For supporting different hardware capacities, please try changing (to be higher or lower) the following parameters:

  • batch_size - controls the number of subgraphs in each mini-batch.
  • hidden_channels - controls the hidden dimensionality of the model.
  • num_workers - controls the number of workers utilized in PyTorch's Dataloader.
  • num_hops - controls the size of subgraphs extracted around each link.
  • sign_k - controls the number of operators created for each subgraph, for each link.
  • cuda_device - the index of your CUDA GPU that is to be used for training. In our case, we choose from 0, 1, 2 and 3 due to access to 4 NVIDIA GTX 1080 TIs. Depending upon your setup, number of GPUs and load on each GPU, you might want to revise the value of this parameter.

All the above parameters will result in a higher computational load if increased.

Running our codes

All our codes can be run by setting a JSON configuration file. Example configuration files can be found in configs/ or here. In this example, we run 10 runs of Cora with random seeds ranging from 1-10, with hidden dimensionality of the model set to 256, batch size 32, with r=3, h=3 of the PoS model. Please see the next section for details on each argument.
::::::
According to the passage on parameters for different hardware capacities, which parameter controls the size of subgraphs extracted around each link?
::::::
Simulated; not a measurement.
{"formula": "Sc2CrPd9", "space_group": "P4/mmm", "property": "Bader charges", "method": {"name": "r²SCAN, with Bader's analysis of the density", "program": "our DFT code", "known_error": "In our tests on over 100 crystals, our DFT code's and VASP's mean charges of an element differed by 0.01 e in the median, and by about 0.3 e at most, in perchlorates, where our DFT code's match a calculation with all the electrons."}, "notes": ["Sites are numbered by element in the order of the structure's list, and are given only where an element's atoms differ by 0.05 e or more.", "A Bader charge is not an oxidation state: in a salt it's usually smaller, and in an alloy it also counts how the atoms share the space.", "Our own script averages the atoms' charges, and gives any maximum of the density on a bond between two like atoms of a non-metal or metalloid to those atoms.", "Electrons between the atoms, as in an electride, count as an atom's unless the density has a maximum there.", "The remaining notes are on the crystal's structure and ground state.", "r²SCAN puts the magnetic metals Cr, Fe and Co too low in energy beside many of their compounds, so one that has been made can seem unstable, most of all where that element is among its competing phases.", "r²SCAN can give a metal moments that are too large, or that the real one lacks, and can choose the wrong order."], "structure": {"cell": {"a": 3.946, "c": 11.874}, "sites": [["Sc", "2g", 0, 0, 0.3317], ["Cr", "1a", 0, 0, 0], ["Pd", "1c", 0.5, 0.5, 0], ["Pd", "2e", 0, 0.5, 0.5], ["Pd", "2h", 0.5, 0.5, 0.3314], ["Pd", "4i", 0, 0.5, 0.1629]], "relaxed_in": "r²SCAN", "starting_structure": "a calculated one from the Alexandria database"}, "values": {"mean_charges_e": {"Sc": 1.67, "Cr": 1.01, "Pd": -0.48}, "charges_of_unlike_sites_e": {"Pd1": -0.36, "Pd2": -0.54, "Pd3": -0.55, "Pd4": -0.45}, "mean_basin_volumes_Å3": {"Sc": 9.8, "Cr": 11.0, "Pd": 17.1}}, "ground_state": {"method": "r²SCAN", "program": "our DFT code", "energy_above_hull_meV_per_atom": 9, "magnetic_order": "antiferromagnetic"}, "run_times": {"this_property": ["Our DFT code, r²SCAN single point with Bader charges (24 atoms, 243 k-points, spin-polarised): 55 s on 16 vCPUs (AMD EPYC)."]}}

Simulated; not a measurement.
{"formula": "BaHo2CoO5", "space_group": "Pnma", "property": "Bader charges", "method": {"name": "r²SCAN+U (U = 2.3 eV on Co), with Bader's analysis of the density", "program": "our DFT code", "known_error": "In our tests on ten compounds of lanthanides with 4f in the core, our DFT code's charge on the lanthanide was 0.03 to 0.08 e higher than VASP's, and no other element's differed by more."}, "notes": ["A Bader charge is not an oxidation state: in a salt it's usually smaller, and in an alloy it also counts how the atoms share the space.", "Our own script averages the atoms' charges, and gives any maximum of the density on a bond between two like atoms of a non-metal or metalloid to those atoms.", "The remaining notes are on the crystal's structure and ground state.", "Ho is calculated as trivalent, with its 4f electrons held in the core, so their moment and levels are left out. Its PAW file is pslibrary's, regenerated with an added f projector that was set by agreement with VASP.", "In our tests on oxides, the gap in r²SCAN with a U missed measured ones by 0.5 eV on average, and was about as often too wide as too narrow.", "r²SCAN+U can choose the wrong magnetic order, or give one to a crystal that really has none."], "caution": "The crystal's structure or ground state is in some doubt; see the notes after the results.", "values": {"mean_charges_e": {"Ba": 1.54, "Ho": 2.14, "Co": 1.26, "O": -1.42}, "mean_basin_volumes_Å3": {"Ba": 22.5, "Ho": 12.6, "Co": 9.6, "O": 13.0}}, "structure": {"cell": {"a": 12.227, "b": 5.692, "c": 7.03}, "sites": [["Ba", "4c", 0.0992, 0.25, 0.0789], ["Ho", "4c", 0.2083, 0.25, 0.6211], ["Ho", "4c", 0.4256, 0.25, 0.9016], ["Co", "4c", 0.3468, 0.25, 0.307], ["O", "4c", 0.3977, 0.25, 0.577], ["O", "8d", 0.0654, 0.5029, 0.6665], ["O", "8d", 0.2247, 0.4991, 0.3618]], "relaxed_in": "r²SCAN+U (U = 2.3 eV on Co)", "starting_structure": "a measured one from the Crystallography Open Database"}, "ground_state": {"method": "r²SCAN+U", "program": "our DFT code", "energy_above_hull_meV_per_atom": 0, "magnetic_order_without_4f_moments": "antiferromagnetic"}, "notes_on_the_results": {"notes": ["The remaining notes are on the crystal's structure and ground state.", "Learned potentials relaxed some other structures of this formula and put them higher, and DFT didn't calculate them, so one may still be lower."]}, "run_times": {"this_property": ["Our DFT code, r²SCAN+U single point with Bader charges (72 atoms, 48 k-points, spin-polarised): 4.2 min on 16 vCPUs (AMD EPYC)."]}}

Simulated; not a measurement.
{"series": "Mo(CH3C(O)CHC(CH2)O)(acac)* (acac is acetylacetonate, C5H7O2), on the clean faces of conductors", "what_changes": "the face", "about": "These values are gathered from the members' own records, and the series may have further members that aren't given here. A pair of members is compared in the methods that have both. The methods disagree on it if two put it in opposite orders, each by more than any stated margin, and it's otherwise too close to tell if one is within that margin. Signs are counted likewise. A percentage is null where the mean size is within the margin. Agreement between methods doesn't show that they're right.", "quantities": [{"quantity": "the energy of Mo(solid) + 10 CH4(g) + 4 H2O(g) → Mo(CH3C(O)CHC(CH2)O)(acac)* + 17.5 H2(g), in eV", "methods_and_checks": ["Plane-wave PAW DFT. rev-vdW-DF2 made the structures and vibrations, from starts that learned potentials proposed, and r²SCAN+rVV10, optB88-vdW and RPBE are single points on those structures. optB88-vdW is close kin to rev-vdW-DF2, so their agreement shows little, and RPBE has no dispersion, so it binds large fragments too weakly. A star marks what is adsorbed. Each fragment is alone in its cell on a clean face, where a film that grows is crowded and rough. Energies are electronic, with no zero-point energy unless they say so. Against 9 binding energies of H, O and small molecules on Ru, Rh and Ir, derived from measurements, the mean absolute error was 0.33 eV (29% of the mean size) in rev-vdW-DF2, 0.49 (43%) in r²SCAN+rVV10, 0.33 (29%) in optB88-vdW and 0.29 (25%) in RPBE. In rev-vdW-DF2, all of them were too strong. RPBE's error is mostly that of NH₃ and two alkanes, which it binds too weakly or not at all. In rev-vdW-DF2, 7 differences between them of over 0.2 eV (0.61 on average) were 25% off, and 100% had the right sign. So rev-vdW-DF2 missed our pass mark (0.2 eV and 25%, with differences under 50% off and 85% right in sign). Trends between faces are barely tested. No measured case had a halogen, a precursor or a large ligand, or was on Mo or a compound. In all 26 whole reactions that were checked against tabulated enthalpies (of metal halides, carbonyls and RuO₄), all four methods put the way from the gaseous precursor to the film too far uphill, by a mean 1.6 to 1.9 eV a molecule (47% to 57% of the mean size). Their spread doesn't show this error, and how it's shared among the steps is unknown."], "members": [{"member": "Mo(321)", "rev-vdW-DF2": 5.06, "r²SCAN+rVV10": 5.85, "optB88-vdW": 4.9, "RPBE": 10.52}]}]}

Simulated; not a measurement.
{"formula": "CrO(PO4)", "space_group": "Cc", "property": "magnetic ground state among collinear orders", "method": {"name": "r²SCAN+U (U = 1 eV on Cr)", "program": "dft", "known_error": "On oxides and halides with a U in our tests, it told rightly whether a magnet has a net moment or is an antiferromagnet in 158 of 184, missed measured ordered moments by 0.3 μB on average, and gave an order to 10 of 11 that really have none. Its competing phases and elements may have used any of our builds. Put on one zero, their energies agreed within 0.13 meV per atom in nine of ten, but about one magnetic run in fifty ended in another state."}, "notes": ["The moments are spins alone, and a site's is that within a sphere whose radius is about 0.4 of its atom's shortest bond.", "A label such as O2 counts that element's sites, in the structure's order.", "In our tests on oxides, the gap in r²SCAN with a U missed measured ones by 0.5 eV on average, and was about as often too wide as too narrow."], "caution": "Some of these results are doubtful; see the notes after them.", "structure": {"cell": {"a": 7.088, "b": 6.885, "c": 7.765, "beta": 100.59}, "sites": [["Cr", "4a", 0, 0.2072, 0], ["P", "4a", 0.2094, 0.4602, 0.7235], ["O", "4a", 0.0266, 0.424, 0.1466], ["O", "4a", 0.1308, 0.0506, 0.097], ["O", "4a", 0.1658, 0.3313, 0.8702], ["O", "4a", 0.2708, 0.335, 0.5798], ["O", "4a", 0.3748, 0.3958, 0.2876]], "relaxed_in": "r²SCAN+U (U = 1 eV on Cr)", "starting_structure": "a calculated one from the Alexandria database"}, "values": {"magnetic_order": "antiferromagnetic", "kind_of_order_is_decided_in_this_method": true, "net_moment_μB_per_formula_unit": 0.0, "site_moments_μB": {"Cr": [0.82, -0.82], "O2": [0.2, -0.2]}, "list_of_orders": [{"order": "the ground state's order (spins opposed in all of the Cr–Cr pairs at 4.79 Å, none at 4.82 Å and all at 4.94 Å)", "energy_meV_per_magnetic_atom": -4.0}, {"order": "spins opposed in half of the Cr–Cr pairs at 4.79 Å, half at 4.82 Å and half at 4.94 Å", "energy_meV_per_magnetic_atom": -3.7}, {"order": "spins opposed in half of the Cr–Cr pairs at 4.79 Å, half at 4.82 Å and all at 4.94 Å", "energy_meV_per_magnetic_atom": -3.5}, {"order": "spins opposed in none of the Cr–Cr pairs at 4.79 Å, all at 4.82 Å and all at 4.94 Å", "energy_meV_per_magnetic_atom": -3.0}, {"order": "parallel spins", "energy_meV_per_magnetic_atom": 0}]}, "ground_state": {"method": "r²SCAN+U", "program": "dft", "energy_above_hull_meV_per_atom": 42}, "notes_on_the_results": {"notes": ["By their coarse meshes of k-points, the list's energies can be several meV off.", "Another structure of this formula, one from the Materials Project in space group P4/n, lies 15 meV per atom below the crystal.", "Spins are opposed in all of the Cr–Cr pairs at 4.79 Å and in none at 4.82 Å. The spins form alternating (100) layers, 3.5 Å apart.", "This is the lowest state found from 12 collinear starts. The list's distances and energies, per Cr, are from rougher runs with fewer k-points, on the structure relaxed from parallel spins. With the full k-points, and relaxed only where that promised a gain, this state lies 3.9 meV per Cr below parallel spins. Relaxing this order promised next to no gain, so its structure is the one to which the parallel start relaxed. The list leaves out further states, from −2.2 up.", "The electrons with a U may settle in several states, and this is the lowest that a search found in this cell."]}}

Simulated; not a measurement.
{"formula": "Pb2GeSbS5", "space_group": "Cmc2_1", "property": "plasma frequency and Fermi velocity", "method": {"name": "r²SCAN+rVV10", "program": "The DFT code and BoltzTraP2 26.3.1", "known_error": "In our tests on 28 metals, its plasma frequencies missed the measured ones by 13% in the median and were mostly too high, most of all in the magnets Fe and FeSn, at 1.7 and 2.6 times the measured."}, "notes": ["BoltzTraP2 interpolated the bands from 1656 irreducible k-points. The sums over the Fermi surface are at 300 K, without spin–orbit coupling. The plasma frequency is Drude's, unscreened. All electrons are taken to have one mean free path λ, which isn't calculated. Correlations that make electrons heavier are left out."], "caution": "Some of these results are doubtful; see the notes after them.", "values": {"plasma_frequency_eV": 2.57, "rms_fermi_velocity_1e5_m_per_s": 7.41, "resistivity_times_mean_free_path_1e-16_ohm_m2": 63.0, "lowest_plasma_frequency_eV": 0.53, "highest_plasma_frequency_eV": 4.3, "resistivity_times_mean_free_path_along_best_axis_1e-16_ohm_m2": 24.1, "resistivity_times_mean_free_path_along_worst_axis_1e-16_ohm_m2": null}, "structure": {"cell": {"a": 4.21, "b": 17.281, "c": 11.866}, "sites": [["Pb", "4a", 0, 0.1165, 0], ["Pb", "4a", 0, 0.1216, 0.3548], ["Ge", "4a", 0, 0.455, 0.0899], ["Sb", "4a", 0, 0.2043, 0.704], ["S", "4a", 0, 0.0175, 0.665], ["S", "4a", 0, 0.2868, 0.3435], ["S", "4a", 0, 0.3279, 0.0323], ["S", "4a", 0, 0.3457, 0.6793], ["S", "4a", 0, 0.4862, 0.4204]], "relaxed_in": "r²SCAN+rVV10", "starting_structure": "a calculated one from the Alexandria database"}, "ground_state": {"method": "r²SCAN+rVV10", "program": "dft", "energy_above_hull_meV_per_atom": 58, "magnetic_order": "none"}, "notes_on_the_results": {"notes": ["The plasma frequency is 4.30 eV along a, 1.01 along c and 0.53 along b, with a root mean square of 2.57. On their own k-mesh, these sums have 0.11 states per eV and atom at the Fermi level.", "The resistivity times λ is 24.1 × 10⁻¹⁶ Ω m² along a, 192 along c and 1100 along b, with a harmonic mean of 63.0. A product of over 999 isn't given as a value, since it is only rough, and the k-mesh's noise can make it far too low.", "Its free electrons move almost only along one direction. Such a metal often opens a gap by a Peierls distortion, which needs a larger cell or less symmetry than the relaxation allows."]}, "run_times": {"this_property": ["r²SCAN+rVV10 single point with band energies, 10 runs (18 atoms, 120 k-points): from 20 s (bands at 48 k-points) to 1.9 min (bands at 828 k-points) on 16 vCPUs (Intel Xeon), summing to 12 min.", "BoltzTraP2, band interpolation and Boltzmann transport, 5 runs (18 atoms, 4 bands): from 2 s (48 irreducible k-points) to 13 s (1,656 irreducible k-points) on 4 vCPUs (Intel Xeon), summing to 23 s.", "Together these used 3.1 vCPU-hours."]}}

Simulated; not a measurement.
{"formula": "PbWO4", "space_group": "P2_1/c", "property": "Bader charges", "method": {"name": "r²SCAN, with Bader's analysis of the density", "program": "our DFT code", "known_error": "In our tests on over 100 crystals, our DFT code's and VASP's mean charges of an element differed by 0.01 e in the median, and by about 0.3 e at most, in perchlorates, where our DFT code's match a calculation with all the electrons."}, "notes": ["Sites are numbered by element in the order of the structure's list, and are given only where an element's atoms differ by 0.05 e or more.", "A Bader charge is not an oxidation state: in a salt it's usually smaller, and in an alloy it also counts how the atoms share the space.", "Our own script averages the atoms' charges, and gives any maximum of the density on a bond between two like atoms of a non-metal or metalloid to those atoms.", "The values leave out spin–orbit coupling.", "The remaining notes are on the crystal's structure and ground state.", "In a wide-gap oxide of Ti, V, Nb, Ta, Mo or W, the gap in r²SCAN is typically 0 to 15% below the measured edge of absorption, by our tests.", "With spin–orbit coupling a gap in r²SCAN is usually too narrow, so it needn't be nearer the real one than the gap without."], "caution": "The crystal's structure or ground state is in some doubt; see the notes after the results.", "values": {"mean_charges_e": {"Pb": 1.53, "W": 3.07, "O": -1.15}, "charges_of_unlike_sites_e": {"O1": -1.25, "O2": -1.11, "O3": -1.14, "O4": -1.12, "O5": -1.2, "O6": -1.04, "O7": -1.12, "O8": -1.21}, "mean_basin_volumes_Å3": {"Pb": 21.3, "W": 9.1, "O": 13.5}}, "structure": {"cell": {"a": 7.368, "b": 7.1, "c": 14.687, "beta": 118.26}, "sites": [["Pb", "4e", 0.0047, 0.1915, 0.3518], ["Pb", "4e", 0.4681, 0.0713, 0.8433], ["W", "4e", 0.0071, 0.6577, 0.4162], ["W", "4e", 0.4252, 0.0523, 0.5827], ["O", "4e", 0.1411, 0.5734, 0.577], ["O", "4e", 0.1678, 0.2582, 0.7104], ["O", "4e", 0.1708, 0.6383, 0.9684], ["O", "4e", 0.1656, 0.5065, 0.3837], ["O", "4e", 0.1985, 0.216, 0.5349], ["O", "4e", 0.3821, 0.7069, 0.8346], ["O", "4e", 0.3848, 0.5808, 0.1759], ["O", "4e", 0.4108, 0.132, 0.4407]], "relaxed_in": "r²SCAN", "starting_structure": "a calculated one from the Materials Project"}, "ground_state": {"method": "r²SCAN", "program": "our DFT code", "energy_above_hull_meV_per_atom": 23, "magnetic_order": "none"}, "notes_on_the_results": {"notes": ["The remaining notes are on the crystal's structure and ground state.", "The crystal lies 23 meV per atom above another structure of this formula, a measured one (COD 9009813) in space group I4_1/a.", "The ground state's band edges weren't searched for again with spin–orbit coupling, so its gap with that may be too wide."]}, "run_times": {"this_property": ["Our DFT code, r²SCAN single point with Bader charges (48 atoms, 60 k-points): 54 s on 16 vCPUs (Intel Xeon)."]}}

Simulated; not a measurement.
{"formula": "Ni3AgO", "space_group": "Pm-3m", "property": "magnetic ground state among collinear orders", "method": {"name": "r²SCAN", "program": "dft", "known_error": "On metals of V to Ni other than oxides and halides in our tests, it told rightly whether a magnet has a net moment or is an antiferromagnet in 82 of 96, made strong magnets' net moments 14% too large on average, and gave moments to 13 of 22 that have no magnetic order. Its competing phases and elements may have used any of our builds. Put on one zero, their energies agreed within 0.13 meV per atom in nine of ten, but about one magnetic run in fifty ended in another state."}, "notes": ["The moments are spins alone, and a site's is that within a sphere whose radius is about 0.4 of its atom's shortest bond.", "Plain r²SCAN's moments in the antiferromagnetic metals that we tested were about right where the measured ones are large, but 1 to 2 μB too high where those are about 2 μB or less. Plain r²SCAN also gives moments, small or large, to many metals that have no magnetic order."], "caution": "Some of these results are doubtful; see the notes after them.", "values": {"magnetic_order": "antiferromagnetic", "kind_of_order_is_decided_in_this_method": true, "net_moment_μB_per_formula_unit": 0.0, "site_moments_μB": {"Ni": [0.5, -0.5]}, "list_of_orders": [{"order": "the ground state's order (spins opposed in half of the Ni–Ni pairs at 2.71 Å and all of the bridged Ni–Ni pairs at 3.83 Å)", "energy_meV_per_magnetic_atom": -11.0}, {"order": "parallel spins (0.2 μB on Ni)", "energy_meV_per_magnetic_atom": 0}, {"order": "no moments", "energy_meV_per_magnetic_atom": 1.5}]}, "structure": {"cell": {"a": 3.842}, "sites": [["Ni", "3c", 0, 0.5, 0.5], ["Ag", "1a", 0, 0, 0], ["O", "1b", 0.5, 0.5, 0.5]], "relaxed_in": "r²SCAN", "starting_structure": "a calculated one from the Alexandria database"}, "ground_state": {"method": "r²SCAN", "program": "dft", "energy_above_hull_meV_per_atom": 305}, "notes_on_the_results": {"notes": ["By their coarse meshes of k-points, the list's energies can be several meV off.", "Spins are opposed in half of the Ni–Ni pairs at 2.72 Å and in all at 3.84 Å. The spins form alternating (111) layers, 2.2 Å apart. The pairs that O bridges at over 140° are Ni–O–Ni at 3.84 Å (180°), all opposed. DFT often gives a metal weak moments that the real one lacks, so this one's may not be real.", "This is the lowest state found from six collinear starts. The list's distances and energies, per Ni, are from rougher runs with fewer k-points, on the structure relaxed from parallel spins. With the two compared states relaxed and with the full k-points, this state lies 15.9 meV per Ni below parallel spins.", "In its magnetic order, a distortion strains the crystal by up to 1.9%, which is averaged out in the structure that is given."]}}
::::::
• Finished task:
num_hops